Investors turn to emerging market debt after Trump tariffs hit U.S. Treasurys.
Investors have been piling into emerging market bonds as Treasurys’ long-held reputation as a safe haven took a beating following U.S. President Donald Trump’s “reciprocal” tariffs.
Emerging market local currency bond yields slid by 13 basis points between April 2 — when Trump announced the tariffs — and April 25, according to the most recent data provided by JPMorgan. In contrast, the benchmark 10-year Treasury yield rose by more than 7 basis points during the same period.
Investors, particularly those in the U.S., are beginning to view emerging markets through an “entirely new lens,” said Paul Benson, head of systematic fixed income at Insight Investment.
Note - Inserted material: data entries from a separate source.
Within ML-HSE06, CdGa2S4 [I-4] is found to have an estimated energy gap of 3.3 eV.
Machine-learning estimates for real and hypothetical materials (not simulated directly):

amorphous Si0.97Hf0.03O2 was studied in ML-r2SCAN+rVV10 (remark: a learned potential made the glass), where its Young's modulus equals 68 GPa.
amorphous In2O3-ZnO-SnO2-HfO2 (26.5 mol% ZnO, 25.2 mol% SnO2 and 15.9 mol% HfO2, balance In2O3) was studied in ML-r2SCAN+rVV10 (remark: a learned potential made the glass), where its Young's modulus equals 114 GPa.
amorphous H48Fe44P8 was studied in ML-r2SCAN (remark: a learned potential made the glass; the modulus is about 15% above a fully relaxed glass's), where its Young's modulus equals 118 GPa.
Within ML-r2SCAN+rVV10, amorphous La2O3-HfO2 (34.2 mol% La2O3, balance HfO2) (remark: a learned potential made the glass) is found to have a Young's modulus of 103 GPa.
amorphous P39H27C23N11 (2.721 g/cm3) was studied in ML-r2SCAN+rVV10 (remark: a learned potential made the glass), where its Young's modulus equals 220 GPa.
Within ML-r2SCAN+rVV10, amorphous Ga84Se13Sb3 (remark: a learned potential made the glass) is found to have a Young's modulus of 69 GPa.
Within ML-r2SCAN+rVV10, amorphous Si67La25B8 oxide (remark: a learned potential made the glass) is found to have a Young's modulus of 64 GPa.
amorphous SiO2-Al2O3-GeO2-Ta2O5 (22.9 mol% GeO2, 19.7 mol% Al2O3 and 7.6 mol% Ta2O5, balance SiO2) was studied in ML-r2SCAN+rVV10 (remark: a learned potential made the glass), where its Young's modulus equals 73 GPa.
amorphous Te73Ce24Ge3 was studied in ML-r2SCAN+rVV10 (remark: a learned potential made the glass), where its Young's modulus equals 29 GPa.
amorphous Si0.51C0.38H0.11 (2.281 g/cm3) was studied in ML-r2SCAN+rVV10 (remark: a learned potential made the glass), where its Young's modulus equals 154 GPa.
amorphous Ni68Cu20Si12 was studied in ML-r2SCAN (remark: a learned potential made the glass; the modulus is about 15% above a fully relaxed glass's), where its Young's modulus equals 116 GPa.
amorphous Al0.55Zn0.45O0.78N0.33 was studied in ML-r2SCAN+rVV10 (remark: a learned potential made the glass), where its Young's modulus equals 135 GPa.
ML estimates for materials that may not exist (not simulated directly)

SnCaSi4O10 (space group I4/mcm) was studied in ML-r²SCAN, where its mean lattice thermal conductivity with one isotope of each element at 300 K by the Boltzmann equation in r2SCAN equals 1.63 W/(m K). Within ML-r²SCAN, In4Na3K3Te6 (space group R-3m) is found to have a mean lattice thermal conductivity with one isotope of each element at 300 K by the Boltzmann equation in r2SCAN of 0.69 W/(m K).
Machine-learning estimates for materials that may not exist (not calculations).

ML-HSE06 hybrid DFT gives BaAu₂SnSe₄ (100) (No. 50) (from the bulk band edges) an ionization energy of 5.66 eV.

ML-HSE06 hybrid DFT gives the (10-14) surface of Rb3NaRuBr6 (R-3c) (from the bulk band edges) an ionization energy of 5.17 eV.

## SrTiO3(100)/Al4C3(0001) heterointerface
ML-r²SCAN+rVV10 with HSE06 band edges results
band offset VBM(SrTiO3) − VBM(Al4C3): -2.50 eV

## HgI2(001)/GeAsSe(001) heterointerface
ML-r²SCAN+rVV10 with HSE06 band edges results
band offset VBM(HgI2) − VBM(GeAsSe): -0.21 eV

## KCl(110)/AlN(11-20) heterointerface
ML-r²SCAN+rVV10 with HSE06 band edges results
band offset VBM(KCl) − VBM(AlN): -1.89 eV

## Ca3SiO(110)/NaNO3(0001) heterointerface
ML-r²SCAN+rVV10 with HSE06 band edges results
band offset VBM(Ca3SiO) − VBM(NaNO3): 4.83 eV

## InP(100)/Si2N2O(110) heterointerface
ML-r²SCAN+rVV10 with HSE06 band edges results
band offset VBM(InP) − VBM(Si2N2O): 1.62 eV

## NaI(110)/ZnAs(001) heterointerface
ML-r²SCAN+rVV10 with HSE06 band edges results
band offset VBM(NaI) − VBM(ZnAs): -2.11 eV

## Rb2O(100)/SrGd2O4(001) heterointerface
ML-r²SCAN+rVV10 with HSE06 band edges results
remark: 4f levels left out
band offset VBM(Rb2O) − VBM(SrGd2O4): 2.66 eV

## Fm-3m GeTe(111) on P-3m1 BaZn2As2(0001)
ML-r²SCAN+rVV10 with HSE06 band edges results
band offset VBM(GeTe) − VBM(BaZn2As2): 0.27 eV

In the past, when U.S. investors tried to invest overseas such as in emerging market bonds, they often lost money once the dollar strengthened, Benson said. A strong dollar shrinks the profits from investments made in other currencies.
“But the Sturm und Drang of 2025 has finally turned the tables,” he said, adding that the relative underperformance of U.S. risk assets and even typical safe havens such as the greenback and Treasurys has intrigued domestic investors about opportunities they may be missing abroad.
Aberdeen Investments’ director of fixed income Viktor Szabó, said that while he likes emerging market local currency bonds, it is still “early days” to determine exactly where global investors are rotating their bond positions. Aberdeen also noted that rather than pulling out from U.S. sovereign debt outright, some investors have rotated from the long-dated bonds to short-duration ones like the 2-year Treasurys.
U.S. 2-year Treasury yields fell in the days that followed Trump’s April 2 tariffs while the 30-year Treasury yield saw a more than 30 basis points spike within a week. The benchmark 10-year yield also rose by 30 basis points.